How Do I Know whether I Am Making Spiritual Progress?

Question

How would I know that I am on the right track and progressing.

How would I know on what point I stand for achieving realization and what I need to achieve to reach my goal.

—Michel Metni, Lebanon

Answer

Dear Michel, Swami Kriyananda used to give this illustration, when he was asked your same question. He would answer, “Spiritual progress is like a nail hammered into a thick board. When you want to get a hammer and use it to pull the nail out of the board and you are unsure about how long the nail might be, you just have to apply steady energy and keep pulling. Eventually it will come out, but you can’t know how long it will take to happen. You just have to keep trying!”

There is great joy in to be found in our spiritual journeys, perhaps even more than actually reaching the goal. Everything keeps getting better and better for us, all the way along. So enjoy your journey, every step of the way! This has been my personal experience also! Yes, there can be some set-backs, but just resolve keep going, no matter what happens or doesn’t happen!

A few signs spiritual progress are when you have or are striving to have:

1) The willingness to seek out the Truth, no matter what. The courage to follow your heart instead of what friends, family, society, or even your own mind and cultural conditioning are telling you to do or not do.

2) Willingness to re-evaluate or change your “first principles” in life, if necessary, in order to know the truth.
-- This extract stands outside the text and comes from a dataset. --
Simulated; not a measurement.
{"material": "amorphous Hf₅₀Y₂₆Si₂₄ oxide", "nominal_atomic_percent": {"Hf": 17.42, "O": 65.16, "Si": 8.36, "Y": 9.06}, "how_its_cells_were_made": "The learned potential PET-MAD-S 1.6 cooled 6 melts of about 100 atoms (starting temperature 4200 to 4500 K) at 91 to 99 K/ps, with its pressure corrected to DFT's, to 45% of their starting temperature, and then to 300 K in a few ps. VASP, in r²SCAN+rVV10 without spin, then relaxed each glass's atoms and volume at 0 K. Springs kept the hot anions from pairing. So fast a quench leaves more disorder than a real glass has, and the composition may really crystallise or unmix.", "cell": "Number 3 of 6. One cell's values scatter about the glass's.", "atoms_in_the_cell": {"Hf": 18, "O": 67, "Si": 8, "Y": 10}, "structure": {"method": "A learned potential's quench, last relaxed in r²SCAN+rVV10 by our DFT code.", "cubic_cell_side_angstrom": 10.938, "positions_angstrom": {"Hf": [[10.88, 2.02, 6.69], [9.95, 0.9, 9.83], [3.45, 5.95, 4.74], [10.72, 8.0, 8.49], [6.48, 1.55, 5.41], [8.2, 4.04, 8.15], [0.62, 4.97, 10.55], [8.52, 7.25, 2.9], [2.12, 1.98, 0.73], [2.1, 7.19, 1.22], [4.43, 10.67, 0.07], [5.2, 4.34, 7.66], [4.32, 4.89, 10.67], [1.46, 9.76, 10.34], [8.15, 4.05, 0.61], [7.29, 9.26, 0.36], [0.51, 5.2, 6.68], [6.5, 9.67, 3.43]], "O": [[4.08, 2.78, 6.51], [5.72, 9.97, 1.46], [5.38, 1.46, 10.77], [4.2, 6.8, 1.19], [7.94, 2.77, 4.2], [3.87, 9.74, 7.29], [6.49, 3.31, 8.84], [7.59, 2.4, 1.59], [5.9, 9.99, 9.75], [0.71, 5.81, 1.57], [3.55, 0.71, 1.77], [2.91, 4.13, 4.38], [0.13, 5.75, 8.73], [5.13, 2.71, 4.17], [6.05, 4.37, 0.71], [7.82, 0.05, 5.51], [2.72, 0.61, 10.11], [5.21, 5.87, 3.45], [5.85, 0.58, 7.22], [0.27, 2.57, 4.69], [8.21, 9.55, 2.2], [0.41, 0.51, 0.4], [8.78, 7.6, 0.47], [4.89, 5.93, 8.94], [5.17, 10.52, 5.0], [10.54, 9.88, 9.47], [3.95, 3.64, 9.11], [2.19, 6.35, 6.22], [10.49, 7.12, 6.64], [0.37, 1.58, 8.59], [1.19, 2.57, 2.4], [0.23, 5.45, 4.68], [10.3, 8.15, 3.15], [6.74, 0.8, 3.3], [6.84, 3.21, 6.44], [8.28, 10.86, 10.61], [8.41, 6.15, 4.64], [1.52, 9.12, 7.99], [1.47, 3.21, 10.25], [1.75, 9.25, 1.47], [8.54, 5.23, 2.24], [7.27, 5.56, 7.29], [7.55, 8.4, 4.43], [10.17, 3.92, 0.7], [8.84, 0.89, 7.82], [3.41, 8.98, 10.27], [6.65, 7.58, 2.01], [2.13, 9.32, 5.36], [2.41, 7.15, 3.35], [8.78, 7.53, 8.76], [6.63, 7.57, 10.16], [4.7, 8.49, 3.33], [8.7, 2.62, 9.82], [4.97, 5.43, 5.94], [9.78, 3.75, 6.91], [6.14, 8.75, 7.0], [8.27, 5.31, 9.91], [2.77, 1.56, 4.38], [2.48, 5.76, 10.67], [0.83, 7.8, 10.39], [10.39, 0.3, 5.82], [2.01, 0.62, 6.85], [1.44, 3.46, 6.99], [1.02, 0.11, 3.41], [9.27, 9.26, 7.04], [9.53, 1.11, 2.78], [3.54, 3.4, 0.99]], "Si": [[5.32, 10.09, 6.6], [5.16, 7.15, 2.45], [9.06, 10.75, 6.55], [8.12, 6.93, 10.08], [8.1, 1.7, 2.97], [3.67, 2.82, 4.94], [2.27, 9.99, 6.84], [1.21, 1.67, 3.77]], "Y": [[10.65, 4.31, 2.95], [2.57, 2.17, 8.35], [5.31, 2.43, 1.78], [8.06, 7.51, 6.45], [3.01, 10.08, 3.41], [4.89, 8.1, 8.86], [0.67, 7.65, 4.79], [6.85, 4.74, 4.74], [10.38, 10.18, 2.14], [6.85, 1.13, 9.23]]}}, "density": {"method": "The volume that VASP's r²SCAN+rVV10 gave after the learned potential's quench.", "known_error": "It was 4% from the measured density (root mean square) in 45 oxide glasses and dense films.", "g_per_cm3": 6.85}, "thermal_conductivity": {"method": "Calculated by the harmonic theory of Allen and Feldman, in r²SCAN+rVV10 without spin, by our plane-wave PAW DFT code. That relaxed the cell's atoms again at its volume, to 0.003 eV/Å, and found its force constants by perturbation theory, at 500 eV and Γ. They were interpolated to 4×4×4 wavevectors, with the long-ranged forces of the Born charges. A mode's diffusivity sums its couplings to the others by the heat flux, and we gave that sum's delta function a Gaussian's standard deviation of 1.1 meV, which is four spacings of the lower half of the modes. The modes have Bose–Einstein statistics, and the structure is frozen at every temperature. Anharmonicity, the long free paths of sound waves, any electrons' heat and a film's interfaces are left out.", "known_error": "It usually reads low, and it failed its check on films. For about 55 bulk oxide glasses at room temperature, it gave a median 0.8 of the measured value, and 0.65 to 1.1 for eight in ten. About a quarter of those were measured as diffusivities, which we multiplied by our own heat capacities. For 19 oxide and nitride films the median was 0.8 too, but that range was 0.5 to 1.6, and it predicted the changes between one laboratory's films no better than assuming none. In–Zn and In–Ga–Zn oxides read 0.45 to 0.75, and no oxide of Hf or Zr could be checked. Other temperatures are nearly unchecked, and the cold values can be much lower still, as Si₃N₄'s was at 100 K.", "at_300_k_w_per_m_k": 0.784, "along_x_y_and_z_at_300_k_w_per_m_k": [0.802, 0.773, 0.777], "by_temperature_w_per_m_k": {"100 K": 0.403, "150 K": 0.551, "200 K": 0.657, "250 K": 0.731, "300 K": 0.784, "400 K": 0.85, "500 K": 0.887, "600 K": 0.91}}, "dielectric_response": {"method": "Perturbation theory in r²SCAN+rVV10 by our DFT code, on a shifted 2×2×2 mesh, with the ions' part from the harmonic modes at Γ. One soft mode can dominate that part in a cell.", "known_error": "These weren't themselves checked against measurements. In 356 oxide cells both constants were a median 2% above those of a method in VASP, whose static constant erred by about 25% against measured oxides. That one was 1.6 to 1.8 times too high for five of nine films with much La or Zr, and only 0.4 to 0.6 of the four highest measured constants, those of Nb₂O₅, SrTa₂O₆, LaLuO₃ and a bismuth borate.", "electronic_dielectric_constant": 3.8, "static_dielectric_constant": 16.0, "mean_born_charges_e": {"Hf": 4.8, "O": -2.27, "Si": 3.39, "Y": 3.89}}, "run_times": ["r²SCAN+rVV10 relaxation, perturbation theory with a field and Allen–Feldman sums in our DFT code (103 atoms): 788 s on 16 vCPUs (AMD EPYC)."]}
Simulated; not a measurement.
{"formula": "Li2B2Se5", "space_group": "C2/c", "property": "Seebeck coefficient against doping and temperature", "of": {"carriers": "electrons"}, "method": {"name": "Boltzmann equation at a constant relaxation time, on HSE06's bands with spin–orbit coupling, as our own script fitted them to its levels and r²SCAN's", "program": "The DFT code and BoltzTraP2 26.3.1", "known_error": "In our only tests with gaps over 1 eV in r²SCAN, on three oxides and TiCoSb, whose gaps reach 2.2 eV, it fell short of all 14 measured coefficients, typically by a third."}, "notes": ["BoltzTraP2 interpolated the bands from 200 k-points that symmetry leaves distinct, and misses further points near the edges by about 1 meV.", "Each mass is that of one parabolic band with as many electrons and the same conductivity or Seebeck coefficient.", "The values without an axis are for grains of all orientations side by side. In so low a symmetry the axes are the conductivity's principal ones, which are found anew at each doping and temperature.", "While one sign of carrier conducts, the coefficient depends on how the relaxation time changes with energy, and not on its length. The second set of values has scattering in proportion to the density of states, which in doped crystals missed measurements by more, nearly always falling short, and sometimes had the wrong sign.", "The highest power factor is sought among the dopings of 10¹⁷ to 10²¹ per cm³ that give the coefficient the carriers' own sign, and leave the Fermi level within 0.5 eV of the gap.", "Doping only moves the Fermi level in the static crystal's bands, which is crude at 10²¹ per cm³. Phonon drag and polarons are left out, and whether the crystal can be so doped or so heated isn't calculated.", "The remaining notes are on the crystal's structure and ground state.", "The gap in r²SCAN is typically 20 to 30% too narrow, by our tests."], "values": {"net_doping_per_cm3": [1e+18, 1e+19, 1e+20, 1e+21], "seebeck_coefficient_microvolt_per_K": {"300 K": [-478, -282, -108, -26], "600 K": [-566, -368, -182, -50], "900 K": [-621, -424, -232, -74]}, "seebeck_coefficient_with_scattering_by_density_of_states_microvolt_per_K": {"300 K": [-434, -240, -71, 34], "600 K": [-512, -315, -127, 24], "900 K": [-560, -362, -169, 2]}, "seebeck_coefficient_by_axis_microvolt_per_K": {"best conducting": {"300 K": [-478, -282, -109, -20], "600 K": [-566, -369, -182, -39], "900 K": [-619, -421, -228, -63]}, "second": {"300 K": [-474, -278, -104, -37], "600 K": [-560, -363, -177, -68], "900 K": [-622, -424, -234, -93]}, "third": {"300 K": [-498, -301, -121, -25], "600 K": [-582, -384, -193, -45], "900 K": [-630, -432, -238, -67]}}, "conductivity_over_relaxation_time_1e18_per_ohm_m_s": {"300 K": [0.038, 0.38, 3.6, 22], "600 K": [0.034, 0.34, 3.2, 19], "900 K": [0.028, 0.28, 2.6, 16]}, "conductivity_over_relaxation_time_by_axis_1e18_per_ohm_m_s": {"best conducting": {"300 K": [0.062, 0.62, 5.8, 36], "600 K": [0.055, 0.55, 5.2, 30], "900 K": [0.045, 0.45, 4.2, 25]}, "second": {"300 K": [0.042, 0.41, 3.8, 21], "600 K": [0.036, 0.35, 3.3, 19], "900 K": [0.029, 0.29, 2.7, 17]}, "third": {"300 K": [0.011, 0.11, 1.2, 8.6], "600 K": [0.011, 0.11, 1.1, 7.4], "900 K": [0.01, 0.1, 0.96, 6.1]}}, "fermi_level_above_the_conduction_band_bottom_eV": {"300 K": [-0.08, -0.02, 0.08, 0.31], "600 K": [-0.22, -0.1, 0.04, 0.29], "900 K": [-0.38, -0.2, -0.01, 0.25]}, "conductivity_mass_in_electron_masses": {"300 K": [0.73, 0.74, 0.78, 1.3], "600 K": [0.82, 0.83, 0.88, 1.5], "900 K": [1.0, 1.0, 1.1, 1.8]}, "seebeck_mass_in_electron_masses": {"300 K": [0.89, 0.88, 0.85, 0.86], "600 K": [0.88, 0.88, 0.88, 0.84], "900 K": [0.9, 0.9, 0.9, 0.86]}, "highest_power_factor_over_relaxation_time_1e10_W_per_m_K2_s": {"300 K": 4.5, "600 K": 11, "900 K": 16}, "doping_at_that_power_factor_per_cm3": {"300 K": 6e+19, "600 K": 2e+20, "900 K": 2e+20}, "seebeck_coefficient_at_that_power_factor_microvolt_per_K": {"300 K": -146, "600 K": -152, "900 K": -168}, "gap_of_these_bands_eV": 2.48}, "structure": {"cell": {"a": 10.71, "b": 5.333, "c": 12.472, "beta": 109.99}, "sites": [["Li", "8f", 0.1237, 0.0207, 0.4323], ["B", "8f", 0.141, 0.4475, 0.7077], ["Se", "4e", 0, 0.7543, 0.25], ["Se", "8f", 0.0655, 0.3384, 0.061], ["Se", "8f", 0.245, 0.3195, 0.3391]], "relaxed_in": "r²SCAN", "starting_structure": "a measured one from the Crystallography Open Database"}, "ground_state": {"method": "r²SCAN", "program": "dft", "energy_above_hull_meV_per_atom": 0, "magnetic_order": "none"}, "notes_on_the_results": {"notes": ["The bands are r²SCAN's, corrected by a fit to HSE06's own levels at 36 k-points. Near the edges the fit misses a point that is left out of it by about 4 meV, on average.", "The bands have a gap of 2.48 eV, against a gap of 1.93 eV in r²SCAN with spin–orbit coupling.", "Within 0.3 eV of their bottom, the conduction bands have minima at the zone-boundary point k = (1, 0, 0) (one valley). Here k is in the reciprocal axes of the conventional cell. Valleys with a barrier of under 15 meV between them count as one."]}, "run_times": {"this_property": ["r²SCAN+SOC single point with band energies, 7 runs (18 atoms, 36 k-points): from 16 s (bands at 6 k-points) to 83 s (bands at 82 k-points) on 16 vCPUs, summing to 5.1 min.", "Gaussian-process model of a hybrid's correction to the bands, 3 runs: 1 to 2 s each on 4 vCPUs (Intel Xeon), summing to 4 s.", "HSE06+SOC single point with band energies, 4 runs (18 atoms, 15 k-points, light settings): from 90 s (bands at 6 k-points) to 2.0 min (bands at 9 k-points) on 32 vCPUs (Intel Xeon), summing to 6.9 min.", "BoltzTraP2, band interpolation and Boltzmann transport (18 atoms, 8 bands, 200 irreducible k-points): 4 s on 4 vCPUs (Intel Xeon).", "BoltzTraP2, band interpolation and search for valleys (18 atoms, 8 bands, 200 irreducible k-points): 3 s on 4 vCPUs (Intel Xeon).", "Together these used 5.1 vCPU-hours."]}}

Simply put, this is a sincere willingness to learn, change, and grow.

3) An understanding that life is a school and that every event, good or bad, involves a lesson to be learned.

4) A real desire for freedom, in body, mind, and soul.

5) True compassion for others including both close, loved ones as well as everyone in the whole world.

6) As little as possible a focus on “I, me, and mine.” Being expansive and unselfish in your thinking.

7) A high level of self-acceptance or self-esteem, through understanding who and what you really are — a soul, a child of God, ever-perfect, ever-free.

8) A deep love for beautiful things, for light, fresh air, and nature.

9) A constantly creative spirit — focusing on the solutions rather than the problems.

10) An attitude of perseverance. No matter how many times life knocks you down, you get up and try again, as joyfully as possible.

11) A desire to be happy in the truest sense of the word, that is to have true, unchanging, unshakable joy—and then to be willing to include others in your happiness.

12) Evenmindedness and cheerfulness under all circumstances.

13) This important attitude: “I will never, never, never, never give up!” Yogananda says: “You have to live anyway, so why not live rightly, with ever-deepening attunement to God, Guru, and your own higher Self.”